You are viewing a plain text version of this content. The canonical link for it is here.
Posted to dev@slider.apache.org by "Steve Loughran (JIRA)" <ji...@apache.org> on 2015/10/07 13:02:27 UTC
[jira] [Commented] (SLIDER-82) Support ANTI_AFFINITY_REQUIRED option

    [ https://issues.apache.org/jira/browse/SLIDER-82?page=com.atlassian.jira.plugin.system.issuetabpanels:comment-tabpanel&focusedCommentId=14946675#comment-14946675 ] 

Steve Loughran commented on SLIDER-82:
--------------------------------------

This is what I'm thinking here

{panel:bgColor=#FFFFCE}
For roles with anti-affinity enabled, we request them one-by one, with a node map for the request which lists every node in the cluster which doesn't have an instance. 

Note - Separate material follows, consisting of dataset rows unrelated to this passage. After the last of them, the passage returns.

DFT results

* monoclinic HfO₂ [#14], Rh dopant on a Hf site (RhHf), M_tot = 0 μ_B at q = -3, M_tot = 1 μ_B at q = -4, metastable state at q = -3: r2SCAN (remark: one charge is never the lowest (negative U); this method missed its lab check) transition level (-3/-4) above Ev 3.86 eV, transition level (-3/-4) below Ec 0.72 eV
* OH/NH-covered β-Si₃N₄(0001), with 6.0 OH nm⁻² and 6.0 NH nm⁻², MoF6 adsorbed, lateral cell area: 1.50 nm²: r2SCAN+rVV10 (remark: not checked against measurements; includes a surface proton's move; the slab has a lower form) adsorption energy for molecular (undissociated) adsorption, negative if favorable -0.77 eV
* uncovered (110) face of tungsten, surface W atom (bonded to 10 W, and to S of the adsorbate; level with the adsorbate-free surface's top heavy atom) beside reacted MeSO3H (split into CH3O2S (on W) and OH (on W)), adsorption density 0.88 nm⁻²: r2SCAN ΔSCF on r2SCAN+rVV10 geometries (remark: its lab check passed, but had no case like this; other products may be lower) BE(W 4f7/2) relative to the Fermi edge with single-line experimental calibration 30.89 eV, W 4f7/2 chemical shift referenced to the substrate's own W 4f7/2 line -0.50 eV, W 4f7/2 CLS in the initial-state approximation, relative to the substrate peak -0.39 eV, screening component of the substrate-referenced tungsten 4f7/2 binding-energy shift -0.11 eV
* alpha-Al₂O₃, Br dopant on an O site (BrO), charge +1, atom: Al with 5 O at 1.75 to 2.10 Å and 1 Br at 2.31 Å, 2.3 Å from the defect: PBEsol ΔSCF on r2SCAN geometries (remark: such values missed their lab check, which had only other elements) ΔEB(Al 2p) relative to the perfect crystal 0.57 eV
* gas-phase dissociation WMe6 → WMe5 + CH3: B2GP-PLYP-D3(BJ)//ωB97X-D3(BJ) (remark: not checked against measurements) bond cleavage energy at 0 K 1.55 eV
* gaseous TiF2Cl2, name: dichlorodifluorotitanium: binary-encounter-Bethe (BEB) theory on Hartree-Fock orbitals with an ωB97M-V threshold (remark: not checked against measurements; Hartree-Fock's electronic state may differ from DFT's) peak electron-impact TICS 10.0 Å², E(σ_max) for electron-impact ionization 88 eV
* the gas-phase reaction SnF4(OMe2) → SnF4 + Me2O: a collision-limit estimate on CCSD(T)//PBE0-D3(BJ) (remark: not checked against measurements) upper limit of log10 k∞ (k∞ in s⁻¹) at 200 °C 7.8, upper limit of log10 k∞ (k∞ in s⁻¹) at 300 °C 9.5, upper limit of log10 k∞ (k∞ in s⁻¹) at 400 °C 10.7
* gas-phase dissociative ionization e⁻ + SiH(NHtBu) → Si(NHtBu)⁺ + H + 2 e⁻: r2SCAN-D4//ωB97X-D3(BJ) (remark: not checked against measurements) thermodynamic threshold (T = 0 K) 9.44 eV
* surface of dried amorphous SiO₂, with exposed Si atoms under strain and 1.4 free OH per square nanometre, C atom (bonded to 3 H and O) of intact adsorbed Hf(MeCp)2Me(OMe), adsorption density 0.69 nm⁻²: r2SCAN on r2SCAN+rVV10 geometries (remark: one small patch, and a learned potential made the glass; the surface is metastable, as it has a lower form) C Bader charge (ground state) 0.39 e, C Bader charge (core-hole state, incl. hole charge) -0.62 e, number of electrons gained by the adsorbate on core-hole formation from Bader analysis, which overestimates the charge transfer 0.11
* bare Mo(110), surface Mo atom (bonded to H and 10 Mo, and to C of the adsorbate; 0.2 Å above the adsorbate-free surface's top heavy atom) beside intact adsorbed InMe3, coverage 0.89 per nm²: r2SCAN+rVV10 (remark: partly dissociated, with a bond stretched by over 18%; at best metastable, as a reacted form is lower) length of the Mo–H bond 2.13 Å, d_min(Mo–Mo) 2.75 Å, largest bond length d(Mo–Mo) 3.23 Å, d(Mo–C_ads) 2.21 Å
* electron-induced dipolar dissociation of gaseous C₂H₅ into CH₃⁺ and CH₂⁻, parent molecule: ethyl radical: B2GP-PLYP-D3(BJ)//ωB97X-D3(BJ) (remark: not checked against measurements) thermodynamic threshold (T = 0 K) 13.40 eV
* H elimination from adsorbed cyclo[CH₂CH₂CH₂CH₂CH₂CH₂] to adsorbed cyclo[CH₂CH₂CH₂CH₂CH₂CH] plus adsorbed H on the Si-terminated Mo₅Si₃(110) surface: RPBE//rev-vdW-DF2 (remark: no saddle was found on the path) E_max of the proposed path vs. gas-phase reactant 1.58 eV
* CeMg2Si2-type BaPd₂As₂, at the r2SCAN equilibrium geometry: r2SCAN + Boltzmann transport with a constant mean free path (remark: not checked against measurements) [ρ(B) − ρ(0)]/ρ(0) (orbital, B ⊥ J, mean of three axes, Bλ = 100 T nm) 0.72 %, [ρ(B) − ρ(0)]/ρ(0) (orbital, B ⊥ J, mean of three axes, Bλ = 1000 T nm) 17 %, ordinary (orbital) longitudinal magnetoresistance averaged over three axes at a field–mean-free-path product of 100 T nm 0.16 %, ordinary (orbital) longitudinal magnetoresistance averaged over three axes at a field–mean-free-path product of 1000 T nm 3.1 %
* cubic B1 N1 [#216], Fe interstitial (Feᵢ), defects of charge +2 at 1 × 10²⁰ cm⁻³, no scattering by free electrons or holes: r2SCAN + T-matrix and Boltzmann transport (remark: this method missed its lab check on dopants that give free carriers; the defect's scattering is probably a little low; rough, as a distortion around the defect is nearly unstable) phonon thermal conductivity at room temperature including only the defect's force-constant perturbation and not its mass 242 W/(m K)
* electron attachment to an isolated ZrCl₃(OAc) molecule with dissociation into neutral ZrCl₃ and the OAc⁻ anion: B2GP-PLYP-D3(BJ)//ωB97X-D3(BJ) (remark: not checked against measurements) thermodynamic threshold (T = 0 K) 2.21 eV
* dissociative electron attachment to gas-phase HfO(OH) yielding Hf(OH)⁻ + O: B2GP-PLYP-D3(BJ)//ωB97X-D3(BJ) (remark: not checked against measurements) thermodynamic threshold (T = 0 K) 7.61 eV
* amorphous In-Ga-Zn oxide (In:Ga:Zn = 4:2:3), O atom (bonded to 2 In, 1 Ga and 1 Zn; 2.83 Å from the defect) at an O vacancy holding two H (charge 0; as two H on metals; the missing O was bonded to 3 In; nearest metals In at 2.0 Å, In at 2.2 Å, In at 2.3 Å, Ga at 3.0 Å and Zn at 3.1 Å): LAK on r2SCAN geometries (remark: such values missed their lab check; a learned potential made the glass) C_Q(¹⁷O) -2.70 MHz
* H-covered 4H-SiC(0001) with bilayer steps, apart from the reacting sites, reaction N2(g) → N2* (addition to dangling bonds; one N atom bonds to each site) at two neighbouring atoms of a step's edge (bare C and bare C), 2.62 nm² slab cell: r2SCAN+rVV10 (remark: this method missed its lab check on barriers; a spin crossing wasn't calculated; its electronic state is in doubt) Ea (relative to the adsorbed state) 1.07 eV, relative energy of the transition state (zero = separated reactants) 0.95 eV, backward barrier from an intermediate 0.69 eV, ΔE‡_overall, largest rise from any state to a subsequent one 1.07 eV
* interstitial F at the (211) twin boundary in θ-CuAl2, 1.36 solute atoms per nm²: LAK + Landauer transport (remark: the same calculation in r2SCAN missed its lab check on pure metals' clean boundaries; may include another fault beside the boundary; may not be converged) solute contribution to the specific grain boundary resistance 0.046 fΩ m², specific resistance 0.993 fΩ m², average probability of electron reflection 48.1 %, Landauer–Büttiker conductance per unit area 0.4843 ×10¹⁵ S/m²
* gas-phase reaction Ru(dmpd)2 → Ru(dmpd) + dmpd, dmpd: 2,4-dimethylpentadienyl: ωB97M-V//PBE0-D3(BJ) (remark: not checked against measurements; unsure, as CCSD(T) disagrees) reaction enthalpy at 298 K 453.6 kJ mol⁻¹
* substitutional nitrogen impurity (N_O) in amorphous InGaZnO₄, at the oxygen site bound to gallium at 1.85 and 1.86 Å and to zinc at 2.11 Å before defect formation: r2SCAN (remark: a learned potential made the glass; not checked against measurements, and a related check on crystals missed; one site in one model; includes a lasting rearrangement of the glass) transition level (+1/-1) above Ev 0.68 eV
* the gas-phase dissociative ionization e⁻ + Pd(allyl)2 → Pd(allyl)⁺ + allyl + 2 e⁻: ωB97M-V//ωB97X-D3(BJ) (remark: not checked against measurements) thermodynamic threshold (T = 0 K) 9.20 eV
* gaseous C3F8⁺, doublet, cation of: octafluoropropane: ωB97X-D3(BJ) minimum Hirshfeld spin population on any C atom 0.05, highest Hirshfeld atomic spin density on any C atom 0.26
* adsorbed cyclo-C(CHCH₃)CHCHCHCH on the (211) surface of rhodium: RPBE//rev-vdW-DF2 (remark: the same calculation in rev-vdW-DF2 missed its lab check on binding energies) G_ads (harmonic), 10 Pa, 200 °C -0.34 eV, G_ads (harmonic), 10 Pa, 300 °C -0.04 eV, G_ads (harmonic), 10 Pa, 400 °C 0.26 eV
* the gas-phase reaction W(CO)5(py) → W(CO)4(py) + CO, py: pyridine: ωB97M(2)//PBE0-D3(BJ) (remark: this method missed its lab check) bond dissociation enthalpy, ΔH_298 177.1 kJ mol⁻¹
* gas-phase dissociation Ga(NEt2) → Ga + NEt2: ωB97M-V//ωB97X-D3(BJ) (remark: not checked against measurements) bond cleavage energy at 0 K 3.04 eV
* the gas-phase dissociative ionization e⁻ + MoMeF4 → MoMeF3 + F⁺ + 2 e⁻: r2SCAN-D4//ωB97X-D3(BJ) (remark: not checked against measurements) thermodynamic threshold (T = 0 K) 21.90 eV
* O vacancy in the vicinity of the a-InGaZnO₄/a-SiO₂ interface (model no. 2), 1.8 Å into the amorphous SiO2 from interface 1, total charge 0, reaction: Si-Si + HF → Si-F + H-Si: r2SCAN (remark: one path at one site in one model; may include a change elsewhere in the stack; not checked against measurements) transition-state energy relative to the isolated neutral site and gas-phase HF 0.68 eV, relative energy of the final state (zero: separated neutral site and HF gas molecule) -3.17 eV
* amorphous In-Ga oxide (In:Ga = 1:5), O atom (bonded to 3 Ga; 3.38 Å from the defect) at an O vacancy holding one H (charge -1; as H on metal; the missing O was bonded to 3 Ga; nearest metals Ga at 1.9 Å, Ga at 2.0 Å, Ga at 2.6 Å, Ga at 3.2 Å and Ga at 3.4 Å): HSE06 on r2SCAN geometries (remark: such values missed their lab check; a learned potential made the glass; metals trap two of the electrons, and in HSE06 such forms are almost never as stable as charge +1) C_Q(¹⁷O) 5.65 MHz
* Cl substituting for Si at the metastable form of the coincidence interface of tetragonal MoSi2(110) with O-terminated α-quartz SiO2(0001), substituting for Si 0.5 Å from the interface plane, towards the SiO2, one solute atom per 1.59 nm², matched at 9:7 surface cells, rotated by 19°, SiO2 strained by 4.4% and 4%: r2SCAN (remark: not checked against measurements; an idealized interface, with no sites tried inside the SiO2; the partner has distorted; the clean interface may be only metastable; the host has moments that may be an artifact; the solute relaxes over 1 Å off that site) segregation energy from substitutional solution in the MoSi₂ bulk (negative when the solute is bound) -4.13 eV
* bare Ru(0001), reaction [C3H9OSi]* + Hf(NMe2)4 → NMe2* + [C3H9OSi]Hf(NMe2)3* (Hf(NMe2)4 = tetrakis(dimethylamido)hafnium) at a full inhibitor layer of methoxytrimethylsilane (bound by SiMe3(OMe) → SiC4H11O* + ½ H2; 2.5 per nm²), 1.57 nm² cell: rev-vdW-DF2//r2SCAN+rVV10 (remark: not checked against measurements; from a constrained structure, not a true saddle) ΔETS (vs. separated reactants) 0.80 eV, activation energy Ea referenced to the adsorbed state 1.41 eV
* amorphous In-Ga-Zn oxide (In:Ga:Zn = 1:3:2), O atom (bonded to 3 Ga; 2.88 Å from the defect) at interstitial H (charge -1; as H on metal; nearest metals Zn at 1.7 Å, Zn at 1.7 Å, Ga at 2.8 Å, Ga at 3.0 Å and Ga at 3.4 Å): r2SCAN (remark: not checked against measurements; a learned potential made the glass; usually not the lowest form at this charge; without the cell's charged background, about 0.2 eV higher per unit of positive charge; with the core hole its sign may differ) initial-state contribution to the O 1s binding energy shift from the average over O atoms in the defect-free film 0.66 eV, defect-induced initial-state shift in the O 1s binding energy of the same atom 0.07 eV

As such requests are independent of requests at other priorities, other roles can come up simultaneously —we don't have to play with blacklists
{panel}

h2. Algorithm
Algorithm starts off very similar to the -002 patch, except now we're using node maps rather than blacklists, and so can work in parallel. I'll try to start with that code.

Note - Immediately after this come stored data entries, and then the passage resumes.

Q: What does r2SCAN+D3(BJ)-ATM give for NaSr2InBr6 (space group R3, rhombohedral)?
A: The mean electronic relative permittivity is 3.123, the long-wavelength refractive index (mean over directions) is 1.767 and the birefringence (extraordinary less ordinary index) is -0.027.

Q: What does DFT-LDA give for RaCaPd2O6 (space group P3m1, trigonal)?
A: The mean electronic relative permittivity is 5.557 and the long-wavelength refractive index (mean over directions) is 2.357.

Task: estimate the r2SCAN meta-GGA result for LiTiIrSi (space group F-43m, cubic).
Answer: mean electronic relative permittivity 16.54, long-wavelength refractive index (mean over directions) 4.067 and birefringence (extraordinary less ordinary index) 0.000

Task: estimate the GGA-PBEsol result for BaMg7O8 (space group P-6m2, hexagonal).
Answer: mean electronic relative permittivity 3.923 and long-wavelength refractive index (mean over directions) 1.981

Q: What does r2SCAN+D3(BJ)-ATM give for ScF3 (space group Pm-3m)?
A: The mean electronic relative permittivity is 2.123, the long-wavelength refractive index (mean over directions) is 1.457 and the birefringence (extraordinary less ordinary index) is 0.000.
In the lab, it shows a refractive index of 1.401 (at 589 nm).

Task: estimate the r2SCAN meta-GGA result for SiGeSe4O12 (space group P-1, triclinic).
Answer: mean electronic relative permittivity 3.291 and long-wavelength refractive index (mean over directions) 1.814

Q: What does r2SCAN+D3(BJ) give for YGaAl3N5 (space group Imm2, orthorhombic) (under biaxial strain of +1% in the (100) plane)?
A: The mean electronic relative permittivity is 5.193 and the long-wavelength refractive index (mean over directions) is 2.279.

Task: estimate the GGA-PBEsol result for ordered AgBr0.5Cl0.5 (space group Cmmm, orthorhombic) (remark: doubtful).
Answer: mean electronic relative permittivity 4.324 and long-wavelength refractive index (mean over directions) 2.079

Q: What does r2SCAN+D3(BJ)-ATM give for Ti2N2O (space group Fmmm, orthorhombic)?
A: The mean electronic relative permittivity is 7.974 and the long-wavelength refractive index (mean over directions) is 2.824.

Q: What does r2SCAN+D3(BJ)-ATM give for LiCa2AlO4 (space group I-42m, tetragonal)?
A: The mean electronic relative permittivity is 2.936, the long-wavelength refractive index (mean over directions) is 1.713 and the birefringence (extraordinary less ordinary index) is 0.029.

Task: estimate the GGA-PBEsol result for CsBe4P3 (space group P4/mmm, tetragonal) (+2% [100] uniaxial strain, lateral dimensions fixed) (remark: doubtful).
Answer: mean electronic relative permittivity 8.741 and long-wavelength refractive index (mean over directions) 2.957

Task: estimate the GGA-PBEsol result for ordered Mg0.5Cd0.5Se (space group Pc, monoclinic) (remark: doubtful).
Answer: mean electronic relative permittivity 6.620 and long-wavelength refractive index (mean over directions) 2.573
DFT results

| Formula | Symmetry | System | Method | Remark | Result |
|---|---|---|---|---|---|
| As3InRh4Sr2 | P-4m2, No. 115 | neutral Vac_Rh center (site 2 of 3), 30-atom simulation cell, with respect to the elemental phases | HSE | doubtful: it includes the strain energy of another functional's geometry | energy of formation 1.7 eV |
| Heusler InMgNi2 | - | Sn_Mg center, 1 of 8 replaced | LDA | doubtful: it includes the strain energy of another functional's geometry | energy of substitution 0.3 eV |
| ordered Cd0.125Zn0.875S0.875Se0.125 | Pm, No. 6 | neutral H_i center, 32 atoms per supercell | EV93 | - | theoretical largest spacing between adjacent energy levels near the Fermi level 1.634 eV; theoretical energy gap between occupied and unoccupied states 0.000 eV |
| AuLa2Sb4 | P-4m2, No. 115 | neutral Vac_Au center, 28 atoms per supercell | r²SCAN | - | density of states N(E) averaged over approximately EF ± 0.4 eV 0.437 states/eV per atom |
| In2BP3 | I-4m2 | Zn substituting for In, 1 in 10 | WC | doubtful | total magnetization of the cell 0.000 μ_B; max. atomic spin moment ms 0.000 μ_B |
| CaScAu4Al2 | R-3m | neutral Au vacancy (10-fold site), 32-atom cell | rev-vdW-DF2 | - | density of states N(E) averaged over approximately EF ± 0.4 eV 0.426 states/eV per atom |
| AlMg2Zn2(100) | P4/mbm, No. 127 | 16.5 Å thin film | HSE | - | theoretical bandgap energy 0.0 eV |
| P2RhRuSr(100) | I-4m2, No. 119 | 5.9 Å thin film | r2SCAN+SOC | - | density of states N(E) averaged over approximately EF ± 0.2 eV 0.668 states/eV per atom |
| S3Sc6Se2(010) | C2/m, No. 12 | 16.4 Å thin film | PET-MAD-S 1.6 (machine-learned potential) | - | surface energy per unit area 1.1 J m⁻² |
| Al5Ca2Ga2 | P4/mmm, No. 123 | - | LDA | - | density of states N(E) averaged over approximately EF ± 0.4 eV 0.320 states/eV per atom |
| SrAuO2 | R-3m | - | HSE | - | density of states N(E) averaged over approximately EF ± 0.4 eV 1.069 states/eV per atom |
| AlAuCuMn(110) | F-43m, No. 216 | 6.5 Å thin film | LDA | - | density of states N(E) averaged over approximately EF ± 0.2 eV 0.454 states/eV per atom; max. atomic spin moment ms 3.908 μ_B |
| Ag12Zn3Al | P4/mmm | neutral Zn vacancy (site 2 of 2), 32-atom cell | vdW-DF3-opt2 | - | density of states N(E) averaged over approximately EF ± 0.4 eV 0.296 states/eV per atom |
| O5Ta2 | Pmmn, No. 59 | Cr_Ta center, with 6.25% chromium | mTASK | - | total magnetization of the cell 1.014 μ_B; max. atomic spin moment ms 1.516 μ_B |
| FeScZr2 | - | (001) thin film, ~8 Å thick, indexed on the ordered crystal's axes | GGA-PBEsol | - | work function Φ 3.8 eV |
| Co4NiPt4Cu | Cm | - | GGA-PBEsol | - | density of states N(E) averaged over approximately EF ± 0.4 eV 1.082 states/eV per atom; spin polarization near the Fermi level -53.99 %; max. atomic spin moment ms 1.916 μ_B; ΔH_mix relative to Co4Ni5Cu (Cm) and Co4Pt5Cu (Cm) -12.63 meV per atom |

# for anti-affinity placements, have a flag on the role status to indicate "anti-affinity request in progress", and a counter of pending. These need to be used when reviewing sizes of components
# when reviewing such a component, requests for placed instances are made first, and pushed out in parallel.
# next, the current node map is requested
# Exactly one container request is made, asking for anywhere on the entire set of nodes for which there is neither a live container, nor a placed request. Relax=false. This is the _anti-affinity request_
# If placed requests are satisfied, launch containers there.
# If the outstanding anti-affinity request is satisfied, launch a container on that node, then issue a new anti-affinity request with that node also excluded from the set of possible nodes.
# if placed requests cannot be satisfied, the escalation policy will have to become "just another anti-affinity request". Drop the requested node from the list of historical placements, so that it can be included in future anti-affinity requests (but not any outstanding one, which will be left alone).

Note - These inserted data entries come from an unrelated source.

BF8Sb (space group P2_1/c) by r2SCAN+rVV10 → magnetic moment per atom 0.0 μ_B/atom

| formula | symmetry | system | measured | functional | remark | top zone-centre optical mode [cm-1] |
|---|---|---|---|---|---|---|
| Ga$_{5}$P$_{2}$Sb$_{3}$ | I-4m2 | - | - | PET-MAD-S 1.6 (machine-learned potential) | without LO-TO splitting | 338 |
| Ge$_{3}$Pb$_{6}$C | R3m | - | - | PET-OMAD-S (machine-learned potential) | without LO-TO splitting | 426 |
| BaSnF₄ | P4/mmm, No. 123 | - | BaSnF4 (P4/nmm): highest zone-centre phonon = 467 cm⁻¹ (powder, Raman at ambient pressure) | SevenNet-l3i5 (machine-learned potential) | without LO-TO splitting | 304 |
| CaMgRh$_{2}$Ge$_{2}$ | P-3m1 | - | - | GGA-PBEsol | without LO-TO splitting | 335 |
| CdHg$_{3}$ZnS$_{5}$ | R3m | - | - | GGA-PBEsol | without LO-TO splitting | 317 |
| As2S2Se | R-3m | - | - | vdW-DF-cx | without LO-TO splitting | 313 |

With this algorithm, once there's a placement history, requests for instances on those historical nodes will be issued in parallel, and satisfied if the nodes have capacity. It's only instances for which there is no placement history (including escalated ones), where the time to build up the components is {{O(unplaced-components)}}. As example, bringing up 3 kafka nodes -if we remember where they were, we just ask for them back there again and wait. If there's not any/enough history, then the one-by-one anti-affinity request process happens for all the ones we don't have a place for. For escalation, the same process will apply —but only after the escalation timeout for that component kicks in.

h2. Fun little details
# to handle affinity + placement history, we'll have to run through all nodes with a historical placement first, then escalate them to anti-affinity requests.
# the current model of counting nodes by: live + outstanding + delete-in-progress will need to be extended to add a queued-for-affinity field; when flexing down a cluster, these will be dropped even before cancelling outstanding requests.
# What if new nodes join a cluster while a request is outstanding? Plan: don't even check for this; successor requests will refresh the node map.
# What to do when anti-affinity placement requests cannot be satisfied? Plan: leave them outstanding.  This introduces a specific situation: an application cannot become quorate with anti-affinity set, even if there's capacity in the cluster. This is something that could be added to monitoring later -such as allowing the app to fail if it cannot go quorate in a specified time. (of course, that adds a follow-in problem: what if, after failures, the min number of nodes cannot be satisfied.
# what if, while there is a pending anti-affinity request, one of the live cluster nodes fails? Really, that should trigger a re-request on same node + escalation plan. Probably best done by cancelling the outstanding request and then restarting the review & request process, so the placed request goes out first.
# cluster restart. Outstanding requests get lost, so rebuild state and carry on from there, issuing new placed and anti-affine requests.
# what if you want anti-affine but not placement history? Skip the placed phase. This may actually prove slower, as you can't issue requests in parallel. But: probability of request satisfaction is higher; there'll be no timeouts or escalation process.
# what if you only want one instance? This is covered implicitly: just issue a single anti-affine request (i.e. we don't special case it). This won't hurt and it ensures a single code path for testing.

h2. Testing

we could do some minimal stuff with the mock RM. This doesn't test YARN. Minicluster doesn't work, as there's only one host: localhost. 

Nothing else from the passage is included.